Draw your circle any way you like, and chances are you’ll find a micro Top Ten, specific to friends and family with similar backgrounds.
Why does that matter? Your relatively unusual name might actually be much more popular in your immediate circles. The more divided and sorted our nation, the more this holds true in names.
Nine Years Change #6: So Much Pop Culture
During the early 1980s, cable television came to my street. Our family subscribed; so did the family next door. I remember watching the early years of Nickelodeon and MTV.
Even though the number of channels expanded rapidly, we still all watched the same big events. The 1993 finale of Cheers comes to mind. Even at the beginning of the twenty-first century, American Idol and a handful of other series were watched broadly.
Still, our attention splintered.
And since Appellation Mountain launched, that splintering has accelerated. Netflix and Amazon produce original content. Internet content is vast.
Dozens and dozens of pop culture sources influence naming – think of Game of Thrones – but a smaller percentage of the population actually watches them.
Nine Years Change #7: Our Worries Have Shifted
Everything from broad cultural change to reality television (I’m looking at you, Duck Dynasty’s Sadie) impacts the way we name children today.
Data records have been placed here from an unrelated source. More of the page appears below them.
{"compound": "ZrTi5N6", "space_group": "C2/m", "method": "GFN1-xTB (tight binding)", "V/N [Å^3/atom]": 9.3}
{"compound": "AlInPSb", "space_group": "Pmm2, orthorhombic", "system": "uniaxial strain ∥ [001]: +2.4%", "method": "PET-OMat-S (machine-learned potential)", "V/N [Å^3/atom]": 28.2}
{"compound": "NbHfO4", "space_group": "Cmmm", "method": "PET-OMat-S (machine-learned potential)", "isotropic shear modulus μ (Hill approximation) [GPa]": 81.78, "E_Hill [GPa]": 216.9, "Hill-averaged Poisson ratio": 0.326, "isotropic aggregate VP [km s⁻¹]": 6.546, "polycrystalline transverse sound velocity [km s⁻¹]": 3.327, "Debye temperature derived from elastic moduli [K]": 477.5}
{"compound": "LuLaCO", "space_group": "R3m, rhombohedral", "system": "uniaxial strain ∥ [0001]: +1.5%", "method": "DFT (PBEsol)", "remark": "doubtful: the gap is so narrow that the bands may be crossed or inverted", "calculated E_gap [eV]": 0.05}
{"compound": "Li2BiNbO6", "space_group": "R3", "method": "DFT (PBEsol)", "me* [m0]": 0.62}
{"compound": "rock salt SrSe", "system": "uniaxial strain ∥ [001]: -1.2%", "experimental value": "unstrained SrSe (Fm-3m): band gap = 3.81 eV (single crystal, optical spectra)", "method": "GW (G0W0@PBE)", "calculated E_gap [eV]": 3.41}
{"compound": "intermetallic TiTa", "space_group": "Pm-3m, cubic", "method": "DFT (PBE)", "ρ_calc [g/cm³]": 10.85, "average nearest-neighbour interatomic distance [Å]": 2.833, "lattice parameter a [Å]": 3.272, "minimum nearest-neighbour distance for Ti [Å]": 2.833}
{"compound": "Ge2ZrSnO6", "space_group": "R3m, rhombohedral", "system": "(10-10) biaxial strain, ε = -1%", "method": "DFT-LDA", "strain energy per atom [meV per atom]": 1.628, "average of the two in-plane principal stresses (tension taken as positive) [GPa]": -1.718}
{"compound": "hafnium tin oxide (HfSn3O8)", "space_group": "I-42m, tetragonal", "method": "SCAN", "remark": "doubtful: it includes the strain energy of another functional's geometry", "formation energy from the elements [eV per atom]": -2.30}
{"compound": "WMoSe2Te2", "space_group": "P-6m2", "method": "rVV10", "calculated E_gap [eV]": 0.72}
{"compound": "barium lead niobium oxide (BaPbNb2O6)", "space_group": "I4/mmm, tetragonal", "method": "LAK", "average DOS within approximately ±0.4 eV of the Fermi level [states/eV per atom]": 0.308}
{"compound": "bismuth oxide (BiO2)", "space_group": "P42/mnm, tetragonal", "system": "initial structure: rutile", "method": "r2SCAN meta-GGA", "average DOS within approximately ±0.4 eV of the Fermi level [states/eV per atom]": 0.345, "E − E_fluorite [meV per atom]": -88.67}
{"compound": "indium aluminum antimonide (In3AlSb4)", "space_group": "Cm, monoclinic", "system": "(010) biaxial strain, ε = +2%", "method": "PET-OMat-S+D3(BJ) (machine-learned potential)", "strain energy per atom [meV per atom]": 6.634, "average of the two in-plane principal stresses (tension taken as positive) [GPa]": 1.549}
{"compound": "molybdenum nitride (MoN2)", "space_group": "P63/mmc, hexagonal", "method": "PET-OMAD-S (machine-learned potential)", "V/N [Å^3/atom]": 9.3}
{"compound": "NbTiSiGe", "space_group": "Pmm2, orthorhombic", "method": "DFT (PBEsol)", "V/N [Å^3/atom]": 15.5}
{"compound": "Ni2SSe", "space_group": "P3m1, trigonal", "method": "rev-vdW-DF2", "ρ_calc [g/cm³]": 5.707, "average nearest-neighbour interatomic distance [Å]": 2.226, "lattice parameter a [Å]": 3.610, "lattice parameter c [Å]": 17.67, "average Ni-site bond length (first coordination sphere) [Å]": 2.275}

Simulation summary

## Cu2CrS4 (P-42m)
r²SCAN+rVV10 results
E_f: -0.49 eV per atom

According to OFR2, NiCo3 in No. 221 has an atomic volume of 10.4 Å³/atom.
According to DFT (PBEsol), HfZrO in No. 156 (remark: without LO-TO splitting) has a maximum zone-center phonon frequency (no LO-TO splitting) of 416 cm-1.
According to HSE06 hybrid DFT, ilmenite-type ZnTiO3 in No. 148 has a theoretical minimum direct band gap of 4.886 eV. When it is measured, the band gap is 3.1 eV.
According to r²SCAN+SOC, an Ag-for-Au substitution in L10 AuCu in No. 123 (12.5% Ag-doped) has an average DOS within approximately ±0.4 eV of the Fermi level of 0.280 states/eV per atom.
At the HSE06 hybrid DFT level, a 2D slab of Ti2ZrMoTe8 in No. 10 (1 ML) (remark: not the ground state) shows a theoretical band gap Eg of 0.00 eV.
According to OFR2, a Cu-for-Co substitution in FeCo2F6 in No. 162 (on 1 of 6 sublattice sites) (remark: doubtful: the cells may differ in a second way, such as a distortion that only some of them made, so their differences needn't come from the stated change) has an average DOS within approximately ±0.4 eV of the Fermi level of 0.402 states/eV per atom and a near-EF spin polarization of 32.66 %.
At the r2SCAN meta-GGA level, a Ni-for-Co substitution (site 1 of 2) in Ta2Ru3Co3 in No. 25 (on 1 of 12 sublattice sites) shows an average DOS within approximately ±0.4 eV of the Fermi level of 1.017 states/eV per atom.
At the r2SCAN meta-GGA level, Rh2Co8Pt in C2/m shows a formation enthalpy of -0.03 eV per atom.
According to r2SCAN meta-GGA, RbMgAgTe2(100) in No. 119 (6.7 Å slab) has a specific surface energy of 0.47 J/m^2.
At the r2SCAN meta-GGA level, SrMn2F6 in No. 12 (remark: not the ground state) shows a largest local spin magnetic moment μ_spin of 4.367 μ_B.
At the r²SCAN+SOC level, the (10-10) surface of LaPd2Ga in P63/mmc (11.4 Å film) (remark: doubtful: it includes the strain energy of another functional's geometry) shows a specific surface energy of 1.43 J/m^2.
At the DD-PBE0 level, Cs3KAg2As2 in Pm shows a theoretical band gap Eg of 1.75 eV.
According to DFT (PBEsol), Ti4SnBiN2 in No. 187 (remark: without LO-TO splitting) has a maximum zone-center phonon frequency (no LO-TO splitting) of 586 cm-1.
At the SevenNet-l3i5+D3(BJ) (machine-learned potential) level, a neutral As monovacancy (site 3 of 5) in Al7As5Sb2 in No. 160 (42-atom simulation cell, with respect to the elemental phases) shows an E_f of 3.53 eV.
According to r2SCAN meta-GGA, BaPt2Zn4 in No. 136 has a theoretical band gap Eg of 0.00 eV.
At the r2SCAN meta-GGA level, the (100) surface of ScNi2Ge2 in I4/mmm (7.7 Å film) shows an average DOS within approximately ±0.2 eV of the Fermi level of 0.708 states/eV per atom.
At the DFT-LDA level, Bi substituting for Se (site 1 of 5) in Mg2Cd3Se5 in Cm (1 in 15) (remark: doubtful) shows a net μ_spin per cell of 0.325 μ_B and a largest local spin magnetic moment μ_spin of 0.138 μ_B.
At the r²SCAN+D4 level, a neutral S monovacancy (next to 5 Cd and 1 Zn) in ordered Cd0.875Zn0.125S in No. 44 (32-atom simulation cell, with respect to the elemental phases) (remark: doubtful: it includes the strain energy of another functional's geometry) shows an E_f of 2.54 eV.
At the TASK level, a substitutional Cl dopant in rhombohedral graphite (C) in No. 166 (on 1 of 50 sublattice sites) (remark: doubtful: the moment doesn't fit the electron count, so bands are partly filled on this k-mesh) shows a theoretical largest spacing between adjacent energy levels near the Fermi level of 0.418 eV and a theoretical energy separation between the highest filled and lowest empty states of 0.000 eV. In the lab, undoped C (diamond, Fd-3m) shows a band gap of 5.4 eV (300 K).
According to BEEF-vdW, IrRhAl2(110) in No. 225 (4.2 Å slab) has an average DOS within approximately ±0.2 eV of the Fermi level of 0.641 states/eV per atom.
According to DFT (PBEsol), In substituting for Zr (15-fold site) in Mn5Si3-type Zr5Si3 in P63/mcm (1 in 20) has an average DOS within approximately ±0.4 eV of the Fermi level of 0.555 states/eV per atom.
At the rVV10 level, a 2D slab of TaSnPtS6 in No. 8 (1 ML) shows a formation enthalpy of -0.56 eV per atom.
According to r2SCAN meta-GGA, Ir3Si2(11-20) in No. 164 (6.0 Å slab) has a mean nearest-neighbour (NN) spacing of 2.373 Å, a vertical distance between the film's topmost and bottommost nuclei of 4.035 Å and a minimum interatomic distance of 2.345 Å.
At the PBEsol+SOC level, Mn4Co3Ni in P4/mmm shows a net spin moment of 2.10 μ_B/atom.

Simulation summary

| Formula | Symmetry | Method | Energy of mixing from Ag2CdGeTe4 and Ag2CdGeSe4 in the I-42m structure [meV/atom] | Highest zone-centre vibration of the computed cell [cm⁻¹] |
|---|---|---|---|---|
| Ag2CdGeTe2Se2 | C2, #5 | DFT-LDA | 5.126 | 251.9 |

[mBEEF] tetragonal USbAs (P4/nmm) (remark: doubtful: the cells may be in different spin or electronic states, so their differences needn't come from the stated change): net spin moment = 0.57 Bohr magnetons per atom
[r2SCAN meta-GGA] monoclinic LiNbO₃ (lithium niobate) (Pm): a = 3.898 angstrom, b = 3.899 angstrom, lattice parameter c = 4.119 angstrom
[HSE06+D3] monoclinic ordered PtS₀.₅Se₁.₅ (Pm), sheet, 1 layer (remark: doubtful): electron affinity χ = 4.37 eV
[GGA-PBEsol] Mo2CSi (P-6m2), neutral H interstitial, 36-atom cell: DOS near EF (about ±0.4 eV) = 0.450 states/eV per atom
[HSEsol] NbVO5 (Pnma), Ge substituting for O (site 3 of 4), 1 in 20: calculated width of the largest electronic gap close to EF = 1.436 eV, calculated highest occupied to lowest unoccupied eigenvalue gap = 1.257 eV, total magnetic moment per cell = 2 μB
[r2SCAN meta-GGA] tetragonal Ir₈Pd (I4/mmm): calculated band gap = 0.00 eV
[DFT-LDA] (110) tetragonal V₄Cr₅ surface (I4/mmm), 6.1 Å film (remark: doubtful: it includes the strain energy of another functional's geometry): E_surf = 3.43 J/m²
[MS-B86bl] MgYNi2Ga2 (P-3m1): DOS near EF (about ±0.2 eV) = 0.604 states/eV per atom
[DFT-LDA] tetragonal ZrSe (I4₁md): reflectivity at 589 nm = 45.79 %, refractive index at 589 nm = 3.123, refractive index at 193 nm = 2.177, 193 nm extinction coefficient = 2.764
[GGA-PBEsol] YbPt2 (Fd-3m): DOS near EF (about ±0.4 eV) = 0.585 states/eV per atom
[GGA-PBEsol] hexagonal Ti₆CSb₂ (P6̄2m): DOS near EF (about ±0.4 eV) = 0.885 states/eV per atom
[GGA-PBEsol] La2Rh3Ge (P63/mmc), (10-10) surface, 14.6 Å film: E_surf = 1.41 J/m²
[HSE06 hybrid DFT] (010) orthorhombic SrPd₂Al surface (Pmmn), 6.9 Å film (remark: doubtful: it includes the strain energy of another functional's geometry): E_surf = 1.00 J/m²
[r2SCAN meta-GGA] (110) cubic MgHfCuZn surface (F4̄3m), 9.0 Å film: ⟨dNN⟩ = 2.674 angstrom, film thickness (nucleus to nucleus) = 7.073 angstrom, minimum atomic pair distance r_min = 2.600 angstrom
[GGA-PBEsol] hexagonal Mg₃Pt₃In₂ (P6₃/mcm): DOS near EF (about ±0.4 eV) = 0.362 states/eV per atom
[HSE06 hybrid DFT] rhombohedral NiCr₂TiO₆ (R3), neutral V_O center (site 1 of 2), 40-atom cell: calculated width of the largest electronic gap close to EF = 1.481 eV, calculated highest occupied to lowest unoccupied eigenvalue gap = 1.481 eV, total magnetic moment per cell = 16 μB, max. atomic spin moment ms = 2.758 μB
[PET-OMAD-S (machine-learned potential)] (110) tetragonal AgCu₄ surface (I4/mmm), 5.6 Å film: E_surf = 1.60 J/m²
[HSE06 hybrid DFT] monoclinic Hf₂Ti₃Si₄ (P2₁/c): formation enthalpy = -0.95 eV/atom
[HISS] Sc2ZnAl3 (P63/mmc), (10-10) surface, 9.2 Å film: workfunction = 3.53 eV
[r2SCAN meta-GGA] B2 cobalt aluminide (Pm3̄m): DOS near EF (about ±0.4 eV) = 0.463 states/eV per atom
[GGA-PBEsol] Ni₅Ge, (100) film, about 11 Å thick: DOS near EF (about ±0.2 eV) = 1.356 states/eV per atom, spin polarisation of the electronic states near the Fermi level = -42.97 %, max. atomic spin moment ms = 0.325 μB
[r²SCAN+rVV10] 2H-VS2 (P63/mmc), sheet, 2 layers: DOS near EF (about ±0.2 eV) = 0.153 states/eV per atom, spin polarisation of the electronic states near the Fermi level = -67.88 %, max. atomic spin moment ms = 1.016 μB
[r2SCAN meta-GGA] orthorhombic Hf₂ZrNi₄Ge₂Si₂ (Imm2): atomic volume = 14.3 Å³ per atom
[HSE06 hybrid DFT] orthorhombic CsPdCl₃ (Ibam): calculated width of the largest electronic gap close to EF = 3.179 eV, calculated highest occupied to lowest unoccupied eigenvalue gap = 3.179 eV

Compound; Space group; System; Theory; Remark; Result
amorphous In-Ga-Zn oxide (In:Ga:Zn = 2:1:1); -; "O atom (neighbours Ga at 1.80 Å (which has 4 O), Zn at 1.96 Å (4 O), In at 2.12 Å (6 O); 3.21 Å from the defect) at interstitial H (charge -1; as H on metal; nearest metals Zn at 1.6 Å, In at 1.8 Å, In at 3.2 Å, In at 3.4 Å and Ga at 3.5 Å)"; LAK ΔSCF on r²SCAN geometries; "not checked against measurements; a learned potential made the glass; usually not the lowest form at this charge; includes a lasting rearrangement of the glass; without the cell's charged background, about 0.2 eV higher per unit of positive charge"; O 1s binding energy relative to the average for oxygen in the defect-free film -0.33 eV
amorphous In-Ga-Zn oxide (In:Ga:Zn = 1:4:1); -; "In atom (neighbours O at 2.10, 2.18, 2.32 and 2.35 Å; H at 2.04 Å; nearest metal Ga at 2.95 Å; 1.84 Å from the defect) at an O vacancy holding one H (charge 0; as H on metal; the missing O was bonded to 1 In, 1 Ga and 1 Zn; nearest metals Ga at 1.7 Å, In at 1.8 Å, Zn at 2.1 Å, Ga at 3.5 Å and Zn at 3.6 Å)"; LAK on r²SCAN geometries; "a learned potential made the glass; it may ionize in a larger cell; this form is never the stable one in HSE06"; "l = 0 component of the spin population in the atom's PAW augmentation sphere 0.056 electrons; p-projected spin density integrated over the atomic PAW sphere 0.045 electrons; d-projected spin population within the atomic PAW sphere 0.008 electrons"
the first intermediate in the aqueous cleavage of the Zn-O bond of Zn(OH)(H2O)2-OSn(OH)3 (a cluster model of an oxide of In, Ga, Zn or Sn, such as IGZO or ITO) by HF with H3O⁺; -; "3 further explicit waters, etchant at 1 mol/L, its parts already together, a path on which the metal first binds the new group; at this point: with the bond whole and a new group other than water on the metal"; ωB97M-V/SMD//B3LYP-D4; -; "Wiberg bond index of the Zn–O bond to the leaving group 0.14; IAO partial charge of the central Zn 1.58 e; IAO atomic charge on the departing O atom -0.96 e; Zn–F Wiberg index for the newly created bond 0.13"
reaction Ti(CH3CH(CH3)O)2* + H* → Ti(CH3CH(CH3)O)* + CH3CH(CH3)OH* on N/Ti-terminated TiN(100); -; -; RPBE//rev-vdW-DF2; -; E_act vs. separately adsorbed reactants 2.09 eV
4H-SiC; P63mc; Cu on Si's site, on the hexagonal site of Si, net spin 2 μB at charge +1 and 3 μB at charge 0; DD-r²SCAN; "the spin is unsure; such values missed their lab check"; "reorganisation energy λ for q = +1, starting at the q = 0 equilibrium geometry 0.19 eV; Huang–Rhys factor on the q = +1 potential energy surface, starting from the q = 0 structure 2.6; energy of the effective phonon mode at charge +1, 1D configuration coordinate for the +1/0 transition 52 meV; reorganisation energy λ for q = 0, starting at the q = +1 equilibrium geometry 0.20 eV; Huang–Rhys factor on the q = 0 potential energy surface, starting from the q = +1 structure 2.8; energy of the effective phonon mode at charge 0, 1D configuration coordinate for the +1/0 transition 56 meV"
gas-phase silylation reaction MoO2F2 + SiH2Cl2 → MoO2(SiHCl2)F + HF; -; -; CCSD(T)//ωB97X-D3(BJ); "not checked against measurements; its basis overbinds saddles with such heavy atoms, so the barrier is probably too low"; singlet TS enthalpy relative to isolated reactants (T = 298 K) 170.6 kJ mol⁻¹
surface-hydroxylated m-HfO2(-111) (2.3 OH_t and 2.3 OH_br per nm²); -; "surface Hf atom (bonded to 6 O; 2.1 Å below the adsorbate-free surface's top heavy atom) beside the adsorbed product of the step O-H* + (O)2Hf(NMe2)2* → (O)3Hf(NMe2)* + HNMe2 (earlier: Hf(NMe2)4 binds at O-H and loses NMe2 as HNMe2, then the grafted group loses NMe2 as HNMe2 to another O-H), θ = 0.76 nm⁻²"; HSE06 ΔSCF on r²SCAN+rVV10 geometries; "its lab check passed, but had no case like this; the product may have lower forms; less sure for a transition metal in a compound"; ΔEB(Hf 4f7/2) relative to the substrate line 0.00 eV
gaseous Sn(dmap)2; -; dmap: 1-dimethylamino-2-propoxo; PBE0-D3(BJ); -; "distance from the central Sn to the ligand O atom 2.058 angstrom; distance from the central Sn to the ligand N atom 2.493 angstrom; IAO charge on the central Sn 0.79 e; q(Sn) of the central atom from Bader analysis 1.29 e"
the gas-phase dissociative electron attachment e⁻ + AgF2 → AgF + F⁻; -; -; CCSD(T)//ωB97X-D3(BJ); not checked against measurements; 0 K thermochemical threshold energy -1.43 eV
A-type La2O3; -; tin-on-lanthanum substitution (SnLa), charge +1, on the O site with 4 La at 2.37 to 2.45 Å, atom: O with 4 La at 2.30 to 2.56 Å and 3 O at 2.84 to 2.87 Å, part of the defect; r²SCAN ΔSCF; such values missed their lab check; "O 1s XPS chemical shift vs. the mean of all oxygen sites in the defect-free crystal -0.02 eV; initial-state contribution to the O 1s core-level shift relative to the average over O sites in the perfect crystal -0.20 eV; ΔEB(O 1s) due to final-state effects (vs. site-averaged O in the pristine host) 0.18 eV"
HNMe2 adsorbed on bare Cu2O(111); -; coverage 0.81 per nm², intact; r²SCAN+rVV10; -; "shortest N-Cu bond length between adsorbate and surface 1.93 angstrom; largest change in d(C–N) from the free to the adsorbed molecule 0.028 angstrom"
Si(CH3)(CHCH2)(a) → SiCH3(a) + CH2CH(a), θ-CuAl2(001), Al termination; -; -; RPBE//rev-vdW-DF2; -; transition-state energy relative to the adsorbed reactant 1.05 eV
diamond (C); -; nitrogen-oxygen pair (NC–OC), charge +1, atom: O with 3 C at 1.51 to 1.52 Å, part of the defect; HSE06 ΔSCF on r²SCAN geometries; such values missed their lab check; O 1s core-level binding energy shift relative to interstitial O in charge state 0 3.33 eV
Ru(cyclo[CCHCHCHCH])(C2H5)(CO)2 surface species on (0001)-oriented ruthenium; -; -; rev-vdW-DF2; "this method missed its lab check; a ligand is bound by another atom than usual"; formation energy w.r.t. Ru(s) + CH4(g) + H2O(g) + H2(g) 7.39 eV
gas-phase dissociative ionization e⁻ + IrCp(CO)(SMe2) → IrCp(SMe2)⁺ + CO + 2 e⁻; -; -; PBE0-D3(BJ)//ωB97X-D3(BJ); not checked against measurements; 0 K thermochemical threshold energy 8.93 eV
ZrCp(NMe2)3 adsorbed on hydroxylated wurtzite ZnO(10-10), with 3.0 terminal OH, 3.0 bridging OH and 3.0 H2O per nm²; -; undissociated, 0.75 molecules/nm²; r²SCAN+rVV10; at best metastable, as a reacted form is lower in r2SCAN+rVV10; "Q_Bader(adsorbate), net 0.08 e; vacuum energy level shift on adsorption -0.11 eV"
bare W(110) surface relative to amorphous SiO2 with 4.1 OH nm⁻²; -; "initial uptake of trimethylaluminium after the inhibitor bis(dimethylamino)dimethylsilane (100 Pa; a layer with a one-molecule gap in each cell wherever it stays), precursor pressure of 10 Pa"; transition-state theory on rev-vdW-DF2//r²SCAN+rVV10 (no better than guessing on published processes); "this method missed its lab check on sticking probabilities; first steps on ideal surfaces, not a film's selectivity; one patch of a glass that a learned potential made; the slab has a lower form; this approach missed its lab check on selectivity; uptake on SiO2 may be too high; uptake on W(110) may be too high"; "log10[uptake rate on W(110) / uptake rate on SiO2] at 150 °C 1.8; log10[uptake rate on W(110) / uptake rate on SiO2] at 250 °C 2.3"
Ni at the Rh/TiN coincidence phase boundary with (111) planes facing each other and Ti-terminated TiN; -; substituting on the most open Rh site, one solute atom per 1.00 nm², matched at 16:13 surface cells, rotated by 13.9°, TiN strained by -0.4% and -0.4%; r2SCAN meta-GGA; "not checked against measurements; an idealized interface, with no sites tried inside the TiN"; segregation energy relative to a substitutional site in bulk Rh (negative = favorable segregation) 0.09 eV
wurtzite Al0.75Sc0.25N in which Zn replaces 2.08% of the cations and O replaces 2.08% of the anions; -; stress-free, single Al35Sc12ZnN47O special quasirandom structure, lowest-barrier path found without constraints for polarization reversal in 48 formula units; HSE06 on r²SCAN+rVV10 geometries; not checked against measurements; activation barrier for ferroelectric switching 75.2 meV per formula unit
CH3C(CH)OH adsorbed on Al/Rh-terminated RhAl(110); -; -; rev-vdW-DF2; -; r(O–H) within the adsorbate 0.99 angstrom
gaseous HfCp2Cl; -; -; ωB97X-D3(BJ); -; permanent dipole moment 3.23 D
3-atom Co nanocluster on a single-layer 1T-SnS2 nanosheet; -; putative global minimum, including any reaction with the surface; rev-vdW-DF2; "the same calculation in r2SCAN+rVV10 missed its lab check; an atom lies within the surface; it reacts with the surface, and a lower structure may well be missing; its magnetic state differs between methods"; "cluster binding energy per atom vs. separated adatoms on the surface (positive = bound) 0.39 eV; formation energy per atom relative to the bulk metal 0.27 eV; cluster binding energy per atom with respect to atoms in vacuum (> 0 if bound) 4.90 eV"
dried a-SiO2 slab with a free OH coverage of 1.4 nm⁻² and strained Si exposed at the surface; -; "O atom (in CH3O; bonded to C, and to Si of the surface) of reacted SiPh(OMe)3 (split into C8H11O2Si (on O) and CH3O (on Si)), θ = 0.69 nm⁻²"; r²SCAN+rVV10; "one small patch, and a learned potential made the glass; the surface is metastable, as it has a lower form; other products may be lower"; "bonded O–C distance 1.43 angstrom; O–Si bond length to the surface 1.61 angstrom; perpendicular height above the outermost heavy atom of the adsorbate-free substrate 0.2 angstrom"
HfSiO4 in non-crystalline form; -; reaction Si-O + H2 → Si-H + H-O of one molecule with one Si-O bond, single site chosen for a low-energy product: bond length 1.6 Å, Si under attack with 4 O neighbors, departing O with 2 Si neighbors and a bond angle of 130°; PBE0-D3(BJ) on r²SCAN+rVV10 geometries; a learned potential made the glass; "computed supercell bandgap at the Γ point prior to insertion of the molecule 6.72 eV; computed zone-centre energy gap of the cell before the neighbouring molecule reacts 6.74 eV"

But how about changes in how we think about naming?
Nine years ago, more parents hesitated to choose names that were too weird. Today, the anxiety I hear most often?
Is this name too ordinary?
I often argue that even Top Ten names are still very wearable. And parents’ preference for something slightly different started long before Appellation Mountain came to be. But the balance of parents who love Liam or Harper, but reject it because it’s too popular seem to be on the rise.
Nine Years Change #8: Pressure to Conform Dwindles
Between Pinterest and Etsy, an infinite sea of ideas exist. DIY and hand-crafted, amateur and artisanal, a vast reserve of customized possibilities exists. Our homes, vacations, wardrobes – different is normal.
So we naturally gravitate towards baby names that reflect an increased preference for individuality. Dismissive, even snarky commentary on the tendency pops up constantly. I get it – and yet, it’s not just baby names. It’s every aspect of our lives.
Ultimately, the freedom to make different choices strikes me as positive and powerful. The downside? The tremendous pressure parents might feel to be creative when they really love names like Katherine and James.
Nine Years Change #9: Faster, Faster, Go, Go, Go!
Some names – and name trends – have always been fleeting. And there hasn’t been a massive churning of the Top Ten or even Top 100 names. (The Top Ten remains surprisingly stable – look at these numbers on #1 girls’ names.)
Here what strikes me: ten years ago, I was usually the only guest at the baby shower who could rattle off the Top Ten names. Now, lots of people can name a few. We have access to data and information like never before.
I’m not sure I can prove this last one with data – yet – but I can’t shake the feeling that we’re faster to see names as “overused” and quicker to dismiss names as “too trendy” when really, it’s just dozens of media stories about Piper catching on thanks to Orange is the New Black.